| Aim of the exercise |
Using the records below, transcribe word for word the stretch from the line that contains "BiPtS$_3$ & C2/m" through the line that contains "-0.40 eV \\", both end lines included, and nothing else.

| Dataset content |
DFT results

Sc8C2N3 (C2/m), (110) surface, 16.6 Å film / mBEEF / work function Φ: 3.2 eV
BaSnCuSe₃, (001)-oriented film, about 9 Å thick (on the ordered crystal's own axes), with Te for the outermost Se / PBEsol / work function Φ: 4.9 eV
SrPdAs (P6₃/mmc), (112̄0)-oriented surface, 6.4 Å film / r2SCAN / work function Φ: 3.5 eV
La₅Se₄S (I4/mmm), (110)-oriented surface, 12.0 Å film / PBEsol / work function Φ: 2.5 eV
Y₅PdAl₄ (P4/mmm), (110)-oriented surface, 5.0 Å film / r2SCAN+SOC / work function Φ: 3.0 eV
6R-CaSi2 (R-3m), (11-20) surface, 3.9 Å film / mBEEF / work function Φ: 3.8 eV
PdNi₂Sn₄ (C2/m), (001)-oriented surface, 15.2 Å film / SG4 / work function Φ: 4.2 eV
CaPd4In2 (P42/mnm), (100) surface, 7.8 Å film / r2SCAN+rVV10 / work function Φ: 3.9 eV
Ag₅Al (P6̄2m), (101̄0)-oriented surface, 17.1 Å film / r2SCAN-L / work function Φ: 4.1 eV
Fe₄Co₃Pd (I4/mmm), (100)-oriented surface, 5.8 Å film / PBEsol / work function Φ: 4.8 eV
BaCu₂P₂ (P4/nmm), (100)-oriented surface, 8.5 Å film / PBEsol+D3(BJ) / work function Φ: 3.9 eV
YCoSb₂ (P4/nmm), (101)-oriented surface, 7.8 Å film / HSE06 (remark: doubtful) / work function Φ: 4.3 eV
Hf₂N (P3̄m1), (112̄0)-oriented surface, 14.4 Å film / v2-sregTM / work function Φ: 3.3 eV
RbIF (I4/mmm), (001)-oriented surface, 10.3 Å film / r2SCAN+SOC / work function Φ: 6.7 eV
Ca3RhGa3Ge2 (P-62m), (10-10) surface, 11.9 Å film / optB88-vdW / work function Φ: 2.6 eV
TaMo₃ (C2/m), (100)-oriented surface, 6.3 Å film / PBEsol / work function Φ: 4.1 eV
According to DFT-LDA, a (110) slab of indium antimonide (thickness of about 9 Å, with substitution of the outermost Sb by P) has an electron affinity (EA) of 4.5 eV.
According to DFT-LDA, a (10-10)-oriented surface of Ta<sub>2</sub>NbN<sub>3</sub> (P-62c) (slab thickness = 9.1 Å) (remark: doubtful: it includes the strain energy of another functional's geometry) has a surface energy per unit area of 3.7 J m-2.
According to HSE06@PBE, a nanosheet of ordered W<sub>0.25</sub>Mo<sub>0.75</sub>S<sub>0.25</sub>Se<sub>1.75</sub> (Cm) (2 layers thick) (remark: doubtful) has an electron affinity (EA) of 3.6 eV.
According to r²SCAN, a (010)-oriented surface of NbMnP (Pnma) (slab thickness = 5.4 Å) has an electronic density of states near the Fermi level (within about 0.2 eV) of 0.719 states/eV per atom, a spin polarization ratio near the Fermi energy of -4.60 % and a largest single-site spin moment (m<sub>max</sub>) of 3.427 μB.
According to MACE-MPA-0 (machine-learned potential), a neutral Te vacancy (site 2 of 3) in Sn4S4SeTe3 (Cm) (24-atom cell, from the pure elements) (remark: doubtful) has a formation enthalpy of 0.4 eV.
At the GGA-PBEsol level, Ga substituting for Ge in TiVSiGe (Pm) (under -0.8% of biaxial strain in the (010) plane (on the ordered crystal's own axes), 1 in 6) shows an electronic density of states near the Fermi level (within about 0.4 eV) of 0.692 states/eV per atom.
At the GGA-PBEsol level, the N<sub>C</sub> defect (site 5 of 8) in 24R-silicon carbide (R3m) (x_N = 12.5%) shows an a of 3.074 Å, a lattice constant c of 59.95 Å, an average of the 4 shortest interatomic distances from the doping site of 1.889 Å and a relative change in volume per atom of -1.045 %.
According to HSE, lonsdaleite germanium has a calculated band gap E<sub>g</sub> of 0.0 eV.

Calculated properties

Compound, Symmetry, Case, Method, Result
Li2Al2SiO6, "C222, #21", -, AFQMC on cohesion (with the RPA's size correction), cohesive energy from auxiliary-field quantum Monte Carlo 5.90 eV/atom; fraction of the cohesive energy due to electron correlation 28 %
NiSO4, "Cmcm, #63", -, r2SCAN+U, magnetic polarization J 0.00 T; energy gain of the FM state over the most stable alternative spin configuration -10 meV per magnetic atom
MgBe2H6, "C2/c, #15", -, r2SCAN+rVV10, volumetric mass density 1.04 g/cm3; decomposition energy ΔEd (compound minus competing phases) 18 meV/atom; cohesive energy 2.76 eV/atom
Ca2AlCrO5, "Ima2, #46", (110) surface, r²SCAN, surface formation energy 1.6 J/m²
Simulation summary

Co<sub>4</sub>Pd (11-20) surface [No. 166], 8.9 Å thick by HSE06 hybrid DFT (remark: doubtful: it includes the strain energy of another functional's geometry) => E<sub>surf</sub> 1.4 J/m^2
Hf<sub>2</sub>S<sub>5</sub>Se<sub>3</sub>Ti<sub>2</sub> [No. 6], neutral vacancy on the S sublattice (V<sub>S</sub>) (site 4 of 5), 24-atom supercell by r2SCAN+D3(BJ) => average outward relaxation of the first-neighbor shell around the defect 0.091 Å, maximum atomic displacement in the host lattice 0.140 Å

DFT results

When SnMgK2Te4 [I-42m, tetragonal] is calculated with WC, the formation energy is -0.73 eV per atom. When AgPd5Se [P4/mmm, tetragonal] is calculated with DFT-PBEsol, the formation energy is -0.13 eV per atom. When CdHgZn2S4 [P-42m] is calculated with SG4, the formation energy is -0.53 eV per atom. We ran DFT (LDA) on ZnCuYMg [F-43m, cubic] and found that its formation energy is -0.28 eV per atom. When ordered Al0.25Ga0.75Se [C2, monoclinic] is calculated with r2SCAN+D4, the formation energy is -0.58 eV per atom. We ran SevenNet-0 (machine-learned potential) on Ti2IrAl3 [R-3m] and found that its formation energy is -0.69 eV per atom. When RbBiTe2 [R-3m] is calculated with DFT (r2SCAN), the formation energy is -0.73 eV per atom. We ran N12 on Ga5P4Sb [I-4m2] and found that its formation energy is -0.33 eV per atom. When ordered Ta0.5Nb0.5Au5 [C2/m, monoclinic] is calculated with OFR2, the formation energy is 0.04 eV per atom. When YInO3 [Pna21] is calculated with SCAN+rVV10 (remark: doubtful: it includes the strain energy of another functional's geometry), the formation energy is -2.93 eV per atom. We ran DFT-PBEsol on Ta2SrO6 [C2/m, monoclinic] and found that its formation energy is -3.04 eV per atom. When Rh2MgSrGe2 [P-3m1, trigonal] is calculated with DFT-PBEsol, the formation energy is -0.69 eV per atom.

Simulation summary

At the HSE06 level, the $\mathrm{Sb_{P}}$ defect in Y$_{4}$AsPSe$_{2}$ (space group P2/m) (sublattice concentration 1/4) shows a density of states within about 0.4 eV of the Fermi energy of 0.273 states/eV per atom.

According to SG4, the neutral $\mathrm{Ag_{Ni}}$ defect (6-fold site) in AgNi$_{5}$Se$_{8}$ (space group I-4m2) (28-atom supercell) has a density of states within about 0.4 eV of the Fermi energy of 0.680 states/eV per atom.

According to HLE17, RuO2 (space group Pa-3) has a density of states within about 0.4 eV of the Fermi energy of 0.569 states/eV per atom.

At the PBEsol level, the $\mathrm{Ru_{Ti}}$ defect in TiRh$_{3}$ (space group Pm-3m) (sublattice concentration 1/8) shows a density of states within about 0.4 eV of the Fermi energy of 0.834 states/eV per atom.

According to BEEF-vdW, Sc$_{2}$AlIn$_{3}$Te$_{8}$ (space group C2/m) has a density of states within about 0.4 eV of the Fermi energy of 0.405 states/eV per atom.

At the PBEsol level, the $\mathrm{Sb_{Sn}}$ defect in CrRh$_{6}$Sn (space group P4/mmm) (sublattice concentration 1/4) shows a density of states within about 0.4 eV of the Fermi energy of 0.841 states/eV per atom, a spin polarization near the Fermi level of 13.86 %, a net spin magnetisation per cell of 2.139 μB and a maximum site-projected spin moment of 0.980 μB.

According to LDA, ScV$_{2}$B$_{6}$ (space group P6/mmm) has a density of states within about 0.4 eV of the Fermi energy of 0.328 states/eV per atom.

At the r2SCAN+rVV10 level, the $\mathrm{Sn_{Fe}}$ defect in FeAl$_{6}$ (space group Cmcm) (sublattice concentration 1/4) shows a density of states within about 0.4 eV of the Fermi energy of 0.403 states/eV per atom.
Calculated properties

Compound  Space group  System  Theory  Result  expt.
B4PN3  P-43m  -  RPBE  calculated minimum direct band gap 1.807 eV  -
Ir$_{2}$CoNiSi$_{4}$  Pm, monoclinic  strained +3.6% in shear between [001] and [010]  PBE  average nearest-neighbor distance ⟨d$_{NN}$⟩ 2.344 Å; distance from silicon to the closest atom in its first coordination shell 2.299 Å; d$_{max}$ from Si to its first coordination shell 2.809 Å  -
MgCdZnO$_{3}$  Cm, monoclinic  strained +3% in shear between [010] and [001]  PBEsol  calculated minimum direct band gap 0.810 eV  -
Ba$_{2}$ZrTiO$_{6}$  Amm2, orthorhombic  -  PBE  calculated E$_{g}$ 2.77 eV  Ba2ZrTiO6 (alloy, Pm-3m): band gap = 3.3 eV (diffuse reflectance)
tetragonal ZrO$_{2}$  -  -  GW (G0W0@PBE)  calculated minimum direct band gap 5.654 eV  ZrO2 (tetragonal, P42/nmc): smallest direct gap = 5.87 eV (film, nanostructure, 5 nm layers in Al2O3 nanolaminate, Al2O3 absorption subtracted, optical transmission and reflection)
KInTe2  I4/mcm  on the lattice of TlInTe2  PBEsol  min. optical phonon freq. at Γ (imag. as negative) 45.41 cm⁻¹  -
ZnTe  F-43m  -  GW (G0W0@PBE)  calculated minimum direct band gap 2.236 eV  band gap = 2.26 eV (298 K)
Pd$_{2}$Mg$_{3}$  P$\bar{3}$m1, trigonal  using the Pd$_{2}$In$_{3}$ cell parameters  LAK  calculated E$_{g}$ 0.00 eV  -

{"formula": "monoclinic SnNbS₂ (tin niobium sulfide)", "sg": "P2₁/c, no. 14", "case": "element: Sn", "xc": "r2SCAN+rVV10", "¹¹⁹Sn IS range over all sites [mm/s]": 0.00, "ΔE_Q(¹¹⁹Sn) [mm/s]": 0.90}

Calculated properties

Calculations on Cu2In2Se3S (C2) with r2SCAN+D3(BJ) yield a volume of 23.3 Å³/atom.
With GAM, we obtain for WMoGeSi3(010) surface (Cmcm) (4.0-Å-thick slab) (remark: doubtful: it includes the strain energy of another functional's geometry) a surface energy of 2.90 J/m2.
With r2SCAN+SOC, we obtain for BaCa2Mg(110) surface (P4mm) (11.6-Å-thick slab) a work function of 2.64 eV.
With DFT-PBEsol, we obtain for the (010) surface of Pb3CdSnTe5 (Cm) (4.5 Å film) a surface energy of 0.22 J/m2.
With BLYP, we obtain for Al2B2N3As (Cm) a density of states within about 0.2 eV of the Fermi level of 0.114 states/eV per atom.
With mBEEF, we obtain for SrAg2GeS4(001) surface (I222) (11.4-Å-thick slab) (remark: doubtful: it includes the strain energy of another functional's geometry) a surface energy of 0.28 J/m2.
Calculations on a sheet of ZrTeHI (R3m) (1-layer slab) with HISS (remark: doubtful) yield an electron affinity of 2.47 eV.
With DFT-HSE06, we obtain for Sr2SnS3(001) surface (C2/c) (7.9-Å-thick slab) an electron affinity of 1.29 eV.
With DFT-r2SCAN, we obtain for MgIr2Sn2(10-10) surface (P-3m1) (11.6-Å-thick slab) a density of states within about 0.2 eV of the Fermi level of 0.443 states/eV per atom.
With PBEsol+DMFT, we obtain for a sheet of NiO2 (P63mc) (1 layer) a calculated band gap of 1.52 eV.
With DFT-r2SCAN, we obtain for a neutral In-on-Pd antisite in Zr2Pd2Ag2InAl (P-4m2) (32-atom cell) a largest shift of a host atom of 0.117 Å.
With rVV10, we obtain for a neutral S-on-Se antisite (site 4 of 8) in TiSn4S2Se8 (P3m1) (45-atom cell, from the pure elements) a formation energy of -0.34 eV.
First-principles data

compound  space group  case  theory  remark  result  lab value
BaAg2  P6/mmm  -  SG4  -  V/N 28.3 Å3/atom  BaAg2 (Imma): volume = 28.16 Å³/atom (diffraction)
Mg3Nb6O11  P-3m1  biaxial ε_∥ = -1.5%, (0001) plane  MGGAC  -  theoretical minimum direct energy gap 1.076 eV  -
ordered Ag5AuIn1.5Ga0.5  Pmmm  -  DFT (PBEsol)  -  V/N 17.4 Å3/atom  -
TaWV2S8  P3m1  -  r2SCAN+D3(BJ)  -  compression modulus 54 GPa  -
AgCuHgGeSe4  Aem2  -  mBEEF  doubtful: it includes the strain energy of another functional's geometry  energy relative to the I-4 ordering 44.83 meV atom⁻¹  -
CeNiSi  P63/mmc  -  HSE06 hybrid DFT  -  theoretical minimum direct energy gap 0.535 eV  -
Sn4H8N2S2  C2/c  -  r2SCAN+rVV10  -  CBM effective mass 0.67 mₑ  -
Ti3V2N4  C2/m  pressurized to 4 GPa  HSE06 hybrid DFT  -  V/N 9.6 Å3/atom  -
Ni4Pd3In3  P2/m  -  MACE-MPA-0 (machine-learned potential)  -  V/N 16.5 Å3/atom  -
MnFe2Sn  P4/mmm  -  DFT (PBEsol)  -  cell parameter a 4.047 Å; unit-cell edge length c 6.221 Å; density 9.303 g/cm³; ⟨d_NN⟩ 2.548 Å  -
strontium arsenide (Sr3As2)  Immm  -  r2SCAN meta-GGA  -  direction-averaged hole mass m_h (harmonic mean) 0.749 mₑ; arithmetic mean of the Voigt and Reuss shear moduli 12.04 GPa; E_Hill 31.54 GPa; E − E(P-3m1) 80.56 meV atom⁻¹; Poisson's ratio ν_H in the Hill approximation 0.309  -
Sn2VSSe5  P3m1  -  rev-vdW-DF2  -  enthalpy of formation -0.43 eV/atom  -
SrSbAsO6  P-31m  -  DFT (PBEsol)  -  CBM effective mass 0.51 mₑ  -
Mo4CuGeC2  P-6m2  keeping the Mo4AuGeC2 lattice  MACE-MPA-0 (machine-learned potential)  -  arithmetic mean of the Voigt and Reuss shear moduli 66.52 GPa; E_Hill 174.3 GPa; elastic tensor component C11 252.5 GPa; elastic tensor component C12 106.6 GPa; elastic tensor component C13 115.8 GPa; elastic tensor component C33 199.8 GPa  -
Pt7Ni  Fm-3m  uniaxially strained by -2% along [111]  EAM (force field)  -  strain energy E_s 4.775 meV atom⁻¹; uniaxial normal stress (compression negative) -5.264 GPa  -
Ag2ScAlSTe3  P1  keeping the Ag2AlGaSTe3 lattice  DFT (PBEsol)  -  direction-averaged hole mass m_h (harmonic mean) 0.677 mₑ  -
{"formula": "cubic C6Cs2IrLiN6", "sg": "Fm-3m, no. 225", "case": "+3.6% equibiaxial strain in (001)", "xc": "mBJ", "remark": "doubtful", "electron effective mass [m_e]": 2.25}
{"formula": "tetragonal LaMgO4Y", "sg": "I4mm, no. 107", "case": "under 6 GPa", "xc": "GGA-PBEsol", "electron effective mass [m_e]": 0.52}
{"formula": "rhombohedral Al2O6SrTi", "sg": "R32, no. 155", "case": "under 3 GPa", "xc": "vdW-DF", "electron effective mass [m_e]": 1.42}
{"formula": "trigonal ordered Na0.5Li0.5S", "sg": "P3m1, no. 156", "xc": "GGA-PBEsol", "remark": "doubtful: the differences between the cells may be largely numerical noise or rounding", "electron effective mass [m_e]": 0.50}
{"formula": "monoclinic GeO8Si2Sn", "sg": "Pm, no. 6", "xc": "rSCAN", "electron effective mass [m_e]": 0.33}
{"formula": "monoclinic ordered Mg0.5Zn0.5O", "sg": "Cm, no. 8", "case": "ε = +2.4% along [010], all other strain components zero", "xc": "GGA-PBEsol", "electron effective mass [m_e]": 0.25}
{"formula": "orthorhombic ordered GeSe0.5Te0.5", "sg": "Pmn21, no. 31", "xc": "r2SCAN+rVV10", "electron effective mass [m_e]": 0.32}
{"formula": "trigonal ordered Mg0.25Zn0.75O", "sg": "P3m1, no. 156", "case": "+2.4% equibiaxial strain in (0001)", "xc": "LDA", "electron effective mass [m_e]": 0.19}
{"formula": "monoclinic Ag3P7Sn", "sg": "P21/m, no. 11", "case": "(001) plane strained biaxially by +3%, remaining dimensions unchanged", "xc": "r²SCAN", "remark": "doubtful: the k-points may have missed a band edge, or a crossing of bands", "electron effective mass [m_e]": 0.36}
{"formula": "hexagonal ordered W0.75Mo0.25Te2", "sg": "P-6m2, no. 187", "xc": "r2SCAN+rVV10", "electron effective mass [m_e]": 0.46}
{"formula": "HfSnS2Se2", "sg": "P3m1", "case": "-1.5% biaxial strain in the (0001) plane", "xc": "PBE+D3(BJ)", "electron effective mass [m_e]": 0.46}
{"formula": "1T-HfS2", "case": "under uniaxial strain of -2% in the [1-100] direction", "xc": "LDA", "electron effective mass [m_e]": 0.47}
{"formula": "monoclinic B3LaO6", "sg": "C2/c, no. 15", "case": "+2.4% equibiaxial strain in (001)", "xc": "GGA-PBEsol", "remark": "doubtful", "electron effective mass [m_e]": 8.07}
{"formula": "rhombohedral Br2GeI2Sn", "sg": "R3m, no. 160", "case": "under uniaxial strain of -2.4% in the [1-100] direction", "xc": "rev-vdW-DF2", "electron effective mass [m_e]": 0.35}
{"formula": "Rb4HCl3", "sg": "P4/mmm", "xc": "GGA-PBEsol", "electron effective mass [m_e]": 0.50}
{"formula": "TaVNb2O10", "sg": "Cm", "case": "at 5 GPa", "xc": "GGA-PBEsol", "remark": "doubtful", "electron effective mass [m_e]": 0.85}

Simulation summary

crystal & space group & system & method & result \\
\hline
Al$_6$TaV$_3$O$_{16}$ & P$\bar{1}$ & - & a learned potential, Reuss's bound at 300 K, on a structure that the potential relaxed and DFT didn't & Reuss-averaged bulk modulus B$_R$ at room temperature (ML potential) 232.2 GPa \\
(1 1 $\bar{1}$)-oriented SrCeBiAuO$_6$ surface & Pm & - & r2SCAN & surface energy 0.87 J/m² \\
SbAsSe$_4$ & Cm & - & r2SCAN+rVV10 & theoretical VBM–CBM gap 0.85 eV \\
Fe$_2$(S$_2$)(SO$_4$)$_2$·22H$_2$O & P$\bar{1}$ & - & r2SCAN+rVV10 & shear modulus μ 9 GPa; E 24 GPa \\
V9InSn2 & P-3c1 & double counting: fixed, bands: pbesol, kelvin: 600 & PBEsol+DMFT at 600 K with a fixed double counting, paramagnetic & DMFT spectral gap in the paramagnetic state 0.0 eV; correlation-induced mass enhancement calculated with DMFT 1.53; Sommerfeld coefficient γ per formula unit from DMFT 84.5 mJ/(mol K²); maximum single-axis long-lived local moment of the paramagnetic phase from DMFT 0.58 μB; maximum root-mean-square z component of the instantaneous local moment in DMFT 2.03 μB \\
BiPtS$_3$ & C2/m & - & r2SCAN+rVV10 & theoretical density 7.39 g/cm³; energy above the convex hull of competing phases 118 meV per atom; cohesive energy 3.93 eV per atom \\
Rh2SbTe6 & R-3 & - & r2SCAN+rVV10 & theoretical density 7.69 g/cm³; energy above the convex hull of competing phases 21 meV per atom; cohesive energy 3.62 eV per atom; N(E$_F$) 0.28 per eV per atom \\
Hf$_2$N$_2$S & Immm & - & evGW0 & theoretical VBM–CBM gap 3.46 eV \\
BeZnP$_2$ & Pca2$_1$ & - & HSE06 & theoretical smallest valence-to-conduction band separation at the same k-point 1.92 eV \\
Nb$_4$S$_5$ & Cmc2$_1$ & - & r2SCAN+rVV10 & shear modulus μ 69 GPa; E 175 GPa \\
PdHf$_2$O$_5$ & P$\bar{1}$ & - & r2SCAN & theoretical density 9.45 g/cm³; energy above the convex hull of competing phases 89 meV per atom; cohesive energy 6.79 eV per atom; N(E$_F$) 0.09 per eV per atom \\
Al$_2$ZrS$_5$ & P3m1 & - & r2SCAN+rVV10 & volume per atom 20.9 Å³/atom \\
Mo$_2$O(PO$_4$) & I4$_1$/amd & - & r2SCAN+U & shear modulus μ 68 GPa; E 179 GPa \\
(1 0 1)-oriented chalcopyrite cadmium germanium arsenide surface & - & - & r2SCAN+rVV10 & surface energy 0.81 J/m² \\
HgBe$_4$Se$_5$ & I$\bar{4}$ & - & r2SCAN+rVV10 & magnetic moment per atom 0.00 Bohr magnetons per atom \\
NaHg$_4$SbSe$_3$ & P$\bar{4}$3m & start: HSE06 & G0W0@HSE06 with spin-orbit coupling & G0W0 class margin 0.40 eV; signed inversion gap at the G0W0 level (negative when bands are inverted) -0.71 eV; persistent inversion energy in the single-shot GW approximation -0.40 eV \\
ZrNb$_2$O$_5$ & C2/m & - & r2SCAN & volume per atom 12.8 Å³/atom \\
La$_5$Cr$_5$O$_{14}$ & C2/c & - & HSE06 & ΔE$_f$ -2.96 eV per atom \\
TiMnGe & P$\bar{6}$2m & - & PBEsol & volume per atom 13.3 Å³/atom \\
NiZrWN$_4$ & Pnma & NM calculation & r2SCAN & volume per atom 12.0 Å³/atom \\
InZrN & Pnma & - & r2SCAN & magnetic moment per atom 0.00 Bohr magnetons per atom \\
(0 2 1)-oriented FeNi$_2$Ge$_3$ surface & Pnma & - & PBEsol & surface energy 1.69 J/m² \\
Mn$_2$Te$_2$Se & C2/m & - & r2SCAN+rVV10 & volume per atom 23.9 Å³/atom \\
Cr$_2$GaGe & I4/mcm & - & r2SCAN & magnetic moment per atom 0.00 Bohr magnetons per atom \\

| Answer to this task |
BiPtS$_3$ & C2/m & - & r2SCAN+rVV10 & theoretical density 7.39 g/cm³; energy above the convex hull of competing phases 118 meV per atom; cohesive energy 3.93 eV per atom \\
Rh2SbTe6 & R-3 & - & r2SCAN+rVV10 & theoretical density 7.69 g/cm³; energy above the convex hull of competing phases 21 meV per atom; cohesive energy 3.62 eV per atom; N(E$_F$) 0.28 per eV per atom \\
Hf$_2$N$_2$S & Immm & - & evGW0 & theoretical VBM–CBM gap 3.46 eV \\
BeZnP$_2$ & Pca2$_1$ & - & HSE06 & theoretical smallest valence-to-conduction band separation at the same k-point 1.92 eV \\
Nb$_4$S$_5$ & Cmc2$_1$ & - & r2SCAN+rVV10 & shear modulus μ 69 GPa; E 175 GPa \\
PdHf$_2$O$_5$ & P$\bar{1}$ & - & r2SCAN & theoretical density 9.45 g/cm³; energy above the convex hull of competing phases 89 meV per atom; cohesive energy 6.79 eV per atom; N(E$_F$) 0.09 per eV per atom \\
Al$_2$ZrS$_5$ & P3m1 & - & r2SCAN+rVV10 & volume per atom 20.9 Å³/atom \\
Mo$_2$O(PO$_4$) & I4$_1$/amd & - & r2SCAN+U & shear modulus μ 68 GPa; E 179 GPa \\
(1 0 1)-oriented chalcopyrite cadmium germanium arsenide surface & - & - & r2SCAN+rVV10 & surface energy 0.81 J/m² \\
HgBe$_4$Se$_5$ & I$\bar{4}$ & - & r2SCAN+rVV10 & magnetic moment per atom 0.00 Bohr magnetons per atom \\
NaHg$_4$SbSe$_3$ & P$\bar{4}$3m & start: HSE06 & G0W0@HSE06 with spin-orbit coupling & G0W0 class margin 0.40 eV; signed inversion gap at the G0W0 level (negative when bands are inverted) -0.71 eV; persistent inversion energy in the single-shot GW approximation -0.40 eV \\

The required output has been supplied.